We take for granted the notion that funny can always be found on some kind of electrified square – a television, a computer, a tablet, a phone – there to distract us and let our daily stresses ride on the back of our laughter, up, up, and away. Before that was easily found, though, there was Sid Caesar, a man that became an institution with Your Show of Shows and a host of other similar shows and specials that, all together, ran from 1950 through the mid-1960s.
That Caesar’s impact can still be felt with sketch comedy shows like Saturday Night Live (which made Caesar an honorary cast member in 1983) and all comedy in general speaks volumes about a life that came to an end today after 91 years.
Born in Yonkers, New York in 1922, Caesar took up the saxophone as a boy, playing a hotel in the Catskills when he was 14. As a young adult, he served in the Coast Guard during World War II, taking part in a traveling revue. From there, a brief role on Broadway and an introduction to TV audiences on The Admiral Broadway Revue in 1948 helped pave the way for Caesar to get his own show in 1950.
A 90-minute live show that aired every Saturday night, Your Show of Shows featured Caesar, Carl Reiner, Imogene Coca, and Howard Morris playing multiple characters in a wide array of sketches. Often leading off the program, “The Hickenloopers” particularly stands out for its cultural impact. A sketch that Caesar would later call a “funny drama” and not a sketch, “The Hickenloopers” is often credited as an inspiration for the modern sitcom. When Your Show of Shows went off the air, Caesar created Caesar’s Hour, a show with a similar format and a reduced running time.

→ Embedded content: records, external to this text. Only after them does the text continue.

PET-OMat-S (machine-learned potential) gives Au1 Ge1 P1 in P3m1 a mean atomic volume of 18 Å³/atom.
DFT-PBEsol predicts that intermetallic HfIrCu in Cmcm (-0.8% (010) biaxial strain) has a mean atomic volume of 16 Å³/atom.
r²SCAN-L gives BaAg₂Ge₂ (barium silver germanide) in I4/mmm a mean atomic volume of 23 Å³/atom. In the lab, BaAg2Ge2 (I4/mmm) shows a volume of 22.42 Å³/atom (diffraction).
MACE-MPA-0+D3(BJ) (machine-learned potential) gives ordered Mg₀.₂₅Zn₀.₇₅O in P-4m2 a mean atomic volume of 12 Å³/atom.
DFT-HSE06 gives C4 Hf1 Mo1 Si2 in P3m1 (-1% (0001) biaxial strain) a mean atomic volume of 12 Å³/atom.
HSEsol predicts that orthorhombic OsB2 in Pmmn (-1% biaxial strain in the (001) plane) has a mean atomic volume of 9 Å³/atom. Experiment gives unstrained OsB2 (Pmmn) a volume of 9.18 Å³/atom (diffraction).
DFT-r2SCAN gives Hf₅Se (hafnium selenide) in C2/m a mean atomic volume of 21 Å³/atom.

Following the end of his time as a fixture on television, Caesar receded a bit. He had roles in films like It’s a Mad, Mad, Mad, Mad World, Silent Movie, and Grease, and received a Tony Award nomination for the Broadway play Little Me in 1962, but his career was surely hampered by his addiction to alcohol, which he conquered in 1977.
To talk about Caesar’s life and to appreciate all that he has meant to the comedy that we take in when we watch TV, a film, or a comedy clip on the web, one must discuss the legendary writers that put words in his mouth – writers like Mel Brooks, Reiner, Larry Gelbart, Mel Tolkin, Woody Allen, Lucille Kallen, Danny and Neil Simon, Selma Diamond, Joe Stein, and Michael Stewart.

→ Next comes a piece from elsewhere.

freestanding Hf₀.₅Zr₀.₅O₂ membrane with (111) faces and 5 cation layers, derived from the polar oIII polymorph (Pca2_1), 1×2 slab, polar along c, layer-by-layer Hf/Zr ordering, each 91 Å² cell carrying 3 added F⁻ on its positive face and 3 F in place of O on its negative face by r2SCAN+rVV10 (remark: not checked against measurements) -> mean M–(μ_2-F) bond distance on the face with negative bound charge 2.17 Å, mean Bader charge on F atoms coordinated to 2 cations on the negatively poled surface -0.78 e, mean M–(μ_2-O) bond distance on the face with negative bound charge 2.00 Å, mean Bader charge on O atoms coordinated to 2 cations on the negatively poled surface -1.27 e, mean M–(μ_3-O) bond distance on the face with negative bound charge 2.15 Å, mean Bader charge on O atoms coordinated to 3 cations on the negatively poled surface -1.33 e
unsupported 6-cation-layer HfO₂ (110) slab cleaved from the tetragonal P42/nmc phase, hkl in the 3.6 × 3.6 × 5.2 Å cell setting, O → 2 F substitution at a coverage of 2 per 26 Å² on each surface by r2SCAN+rVV10 (remark: not checked against measurements; it may have no barrier to the lower form; only metastable) -> ⟨dM–F⟩ for surface μ_2-F 2.10 Å, mean Bader charge qB of μ_2-F at the surface -0.73 e, ⟨dM–O⟩ for surface μ_3-O 2.09 Å, mean Bader charge qB of μ_3-O at the surface -1.32 e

There’s a reason why historians are fascinated by this perfect storm of youthful vigor and talent, why this collection is celebrated still. There’s a reason why, no matter the era, when great television writers’ rooms come to be – like SNL in the ’70s, like The Simpsons in the late ’80s and early ’90s, and Conan in the ’90s – they are compared to the Your Show of Show‘s writing room and the people that worked with, improved, and learned from Sid Caesar.

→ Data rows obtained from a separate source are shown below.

Computed values

Formula  Symmetry  System  Method  Result  experiment
indium selenide chloride  Pmmn  -  r2SCAN50  onset of the high-absorption region (α ≥ 10/μm) 5.469 eV; reflectance at 589 nm 13.49 %; refractive index at a wavelength of 589 nm 2.161; optical extinction coefficient at a wavelength of 589 nm 0.000; refractive index at a wavelength of 193 nm 3.208; optical extinction coefficient at a wavelength of 193 nm 0.978  -
MgZn3S4  Cmmm  -  hybrid DFT (HSE06)  onset of the high-absorption region (α ≥ 10/μm) 3.773 eV; reflectance at 589 nm 21.80 %; refractive index at a wavelength of 589 nm 2.752; optical extinction coefficient at a wavelength of 589 nm 0.020; refractive index at a wavelength of 193 nm 2.720; optical extinction coefficient at a wavelength of 193 nm 2.436  -
Al2In4Sb3As3  P-4m2  ε_biax = +1.2% in the (001) plane  hybrid DFT (HSE06)  onset of the high-absorption region (α ≥ 10/μm) 1.891 eV; reflectance at 589 nm 36.81 %; refractive index at a wavelength of 589 nm 3.927; refractive index at a wavelength of 193 nm 1.013; optical extinction coefficient at a wavelength of 193 nm 2.433  -
BiGaAg2GeO6  C2  -  LAK  onset of the high-absorption region (α ≥ 10/μm) 3.227 eV; reflectance at 589 nm 15.14 %; refractive index at a wavelength of 589 nm 2.274; optical extinction coefficient at a wavelength of 589 nm 0.000; refractive index at a wavelength of 193 nm 1.847; optical extinction coefficient at a wavelength of 193 nm 1.269  -
HfCdSi2O7  C2  -  DFT (r2SCAN)  onset of the high-absorption region (α ≥ 10/μm) 5.720 eV; reflectance at 589 nm 8.354 %; refractive index at a wavelength of 589 nm 1.813; optical extinction coefficient at a wavelength of 589 nm 0.000; optical extinction coefficient at a wavelength of 193 nm 0.406  -
MoCu2Se4  I-42m  under +2.4% shear between [100] and [001]  r2SCAN+rVV10  onset of the high-absorption region (α ≥ 10/μm) 1.628 eV; reflectance at 589 nm 34.45 %; refractive index at a wavelength of 589 nm 3.331; optical extinction coefficient at a wavelength of 589 nm 1.252; refractive index at a wavelength of 193 nm 1.614; optical extinction coefficient at a wavelength of 193 nm 0.994  -
YNaSSe  R3m  under +4.5% shear between [0001] and [1-100]  hybrid DFT (HSE06)  onset of the high-absorption region (α ≥ 10/μm) 3.943 eV; reflectance at 589 nm 16.36 %; refractive index at a wavelength of 589 nm 2.358; optical extinction coefficient at a wavelength of 589 nm 0.000; refractive index at a wavelength of 193 nm 2.589; optical extinction coefficient at a wavelength of 193 nm 1.140  -
RbNaPo  P4/nmm  -  mBEEF  onset of the high-absorption region (α ≥ 10/μm) 3.088 eV; reflectance at 589 nm 18.02 %; refractive index at a wavelength of 589 nm 2.466; optical extinction coefficient at a wavelength of 589 nm 0.140; refractive index at a wavelength of 193 nm 1.106; optical extinction coefficient at a wavelength of 193 nm 1.565  -
chalcopyrite magnesium germanium phosphide  -  ε_biax = +1% in the (001) plane  HSE12  onset of the high-absorption region (α ≥ 10/μm) 3.091 eV; reflectance at 589 nm 26.31 %; refractive index at a wavelength of 589 nm 3.106; optical extinction coefficient at a wavelength of 589 nm 0.000; refractive index at a wavelength of 193 nm 2.118; optical extinction coefficient at a wavelength of 193 nm 2.528  -
Lu4AgLi3S8  P-3m1  -  hybrid DFT (HSE06)  onset of the high-absorption region (α ≥ 10/μm) 3.511 eV; reflectance at 589 nm 19.40 %; refractive index at a wavelength of 589 nm 2.574; optical extinction coefficient at a wavelength of 589 nm 0.000; refractive index at a wavelength of 193 nm 2.639; optical extinction coefficient at a wavelength of 193 nm 0.973  -
GaGeP  P3m1  -  DFT-PBEsol  onset of the high-absorption region (α ≥ 10/μm) 1.971 eV; reflectance at 589 nm 44.88 %; refractive index at a wavelength of 589 nm 4.907; optical extinction coefficient at a wavelength of 589 nm 0.845; refractive index at a wavelength of 193 nm 1.035; optical extinction coefficient at a wavelength of 193 nm 2.683  -
BNH5Br  Cmc21  -  HSE06+D3  onset of the high-absorption region (α ≥ 10/μm) 7.159 eV; reflectance at 589 nm 5.919 %; refractive index at a wavelength of 589 nm 1.643; optical extinction coefficient at a wavelength of 589 nm 0.000; refractive index at a wavelength of 193 nm 1.940; optical extinction coefficient at a wavelength of 193 nm 0.000  -
TiMgCl6  R-3  -  DFT (r2SCAN)  onset of the high-absorption region (α ≥ 10/μm) 2.412 eV; reflectance at 589 nm 20.95 %; refractive index at a wavelength of 589 nm 2.688; optical extinction coefficient at a wavelength of 589 nm 0.003; refractive index at a wavelength of 193 nm 1.730; optical extinction coefficient at a wavelength of 193 nm 0.940  -
SrPbGeSe4  Ama2  +3.6% shear strain between [100] and [010]  rMGGAC  onset of the high-absorption region (α ≥ 10/μm) 2.786 eV; reflectance at 589 nm 24.00 %; refractive index at a wavelength of 589 nm 2.921; optical extinction coefficient at a wavelength of 589 nm 0.000; refractive index at a wavelength of 193 nm 2.050; optical extinction coefficient at a wavelength of 193 nm 1.828  -
AgAlS2  R3m  -  LAK  onset of the high-absorption region (α ≥ 10/μm) 3.300 eV; reflectance at 589 nm 20.99 %; refractive index at a wavelength of 589 nm 2.691; optical extinction coefficient at a wavelength of 589 nm 0.000; refractive index at a wavelength of 193 nm 2.938; optical extinction coefficient at a wavelength of 193 nm 1.455  AgAlS2 (chalcopyrite, I-42d): refractive index 2.3
AlVO4  I41/amd  on the lattice of ScVO4  N12-SX  onset of the high-absorption region (α ≥ 10/μm) 4.514 eV; reflectance at 589 nm 14.09 %; refractive index at a wavelength of 589 nm 2.202; optical extinction coefficient at a wavelength of 589 nm 0.000; refractive index at a wavelength of 193 nm 2.429; optical extinction coefficient at a wavelength of 193 nm 1.147  -
Pb5Mg2S5Se2  Cm  at the lattice parameters of Mg2Cd5S5Se2  hybrid DFT (HSE06)  onset of the high-absorption region (α ≥ 10/μm) 2.452 eV; reflectance at 589 nm 33.39 %; refractive index at a wavelength of 589 nm 3.725; optical extinction coefficient at a wavelength of 589 nm 0.215; refractive index at a wavelength of 193 nm 1.405; optical extinction coefficient at a wavelength of 193 nm 1.808  -
Ba3As2S8  P-3m1  -0.75% biaxial strain in the (0001) plane  DD-r2SCANH  onset of the high-absorption region (α ≥ 10/μm) 4.311 eV; reflectance at 589 nm 15.53 %; refractive index at a wavelength of 589 nm 2.301; optical extinction coefficient at a wavelength of 589 nm 0.000; refractive index at a wavelength of 193 nm 2.905; optical extinction coefficient at a wavelength of 193 nm 1.013  -
TlLi2AsS4  I-42m  ε_biax = +0.5% in the (100) plane  hybrid DFT (HSE06)  onset of the high-absorption region (α ≥ 10/μm) 3.713 eV; reflectance at 589 nm 17.12 %; refractive index at a wavelength of 589 nm 2.411; optical extinction coefficient at a wavelength of 589 nm 0.000; refractive index at a wavelength of 193 nm 2.287; optical extinction coefficient at a wavelength of 193 nm 1.268  -
zinc oxide  P3m1  +3.6% equibiaxial strain in (0001), other strain components zero  M08-HX  onset of the high-absorption region (α ≥ 10/μm) 5.734 eV; reflectance at 589 nm 7.128 %; refractive index at a wavelength of 589 nm 1.728; optical extinction coefficient at a wavelength of 589 nm 0.000; refractive index at a wavelength of 193 nm 1.914; optical extinction coefficient at a wavelength of 193 nm 0.336  unstrained ZnO (P63mc): refractive index 1.99 (powder, at 589 nm, average index)
Cd2Hg2S3Se  Pmm2  -  CAM-B3LYP  onset of the high-absorption region (α ≥ 10/μm) 3.925 eV; reflectance at 589 nm 14.98 %; refractive index at a wavelength of 589 nm 2.263; optical extinction coefficient at a wavelength of 589 nm 0.000; refractive index at a wavelength of 193 nm 2.267; optical extinction coefficient at a wavelength of 193 nm 1.188  -
CuNbO3  R-3  -  r2SCAN0  onset of the high-absorption region (α ≥ 10/μm) 3.290 eV; reflectance at 589 nm 21.97 %; refractive index at a wavelength of 589 nm 2.764; optical extinction coefficient at a wavelength of 589 nm 0.000; refractive index at a wavelength of 193 nm 2.169; optical extinction coefficient at a wavelength of 193 nm 0.072  -
GaCsSe2  Immm  under 8 GPa  TPSSh  onset of the high-absorption region (α ≥ 10/μm) 3.801 eV; reflectance at 589 nm 17.95 %; refractive index at a wavelength of 589 nm 2.470; optical extinction coefficient at a wavelength of 589 nm 0.000; refractive index at a wavelength of 193 nm 2.633; optical extinction coefficient at a wavelength of 193 nm 1.828  -
CuAu-ordered copper indium sulfide  -  ε_biax = -0.8% in the (001) plane  DFT (r2SCAN)  onset of the high-absorption region (α ≥ 10/μm) 1.964 eV; reflectance at 589 nm 26.29 %; refractive index at a wavelength of 589 nm 2.960; optical extinction coefficient at a wavelength of 589 nm 0.617; refractive index at a wavelength of 193 nm 2.197; optical extinction coefficient at a wavelength of 193 nm 2.058  unstrained CuInS2 (chalcopyrite, I-42d): refractive index 2.6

Just think about all of the projects that those people have brought to life onscreen and on the stage. Without them, there is no Blazing Saddles, Get Smart, The Dick Van Dyke Show (which was partially inspired by the Caesar writer’s rooms), The Jerk, The Odd Couple, Mash, or Annie Hall to name but a few highlights from the Caesar’s writers’ collective resume. Without Sid Caesar, we may have never known much of that work, and imagining comedy without those contributions is the same as imagining a car without an engine and a man without a spine.
There is no comic actor or writer working today that wasn’t inspired by something that came from someone with a connection to Sid Caesar. There is no way that the pillars of modern comedy – whoever you view them to be – stand without the foundation that was this man, and if you’ve ever used comedy to get through a hard time, laughed to forget, or just laughed to laugh, this death impacts you because the world is just a little bit less funny without Sid Caesar in it.
R.I.P. Sid Caesar, September 8, 1922 – February 12, 2014.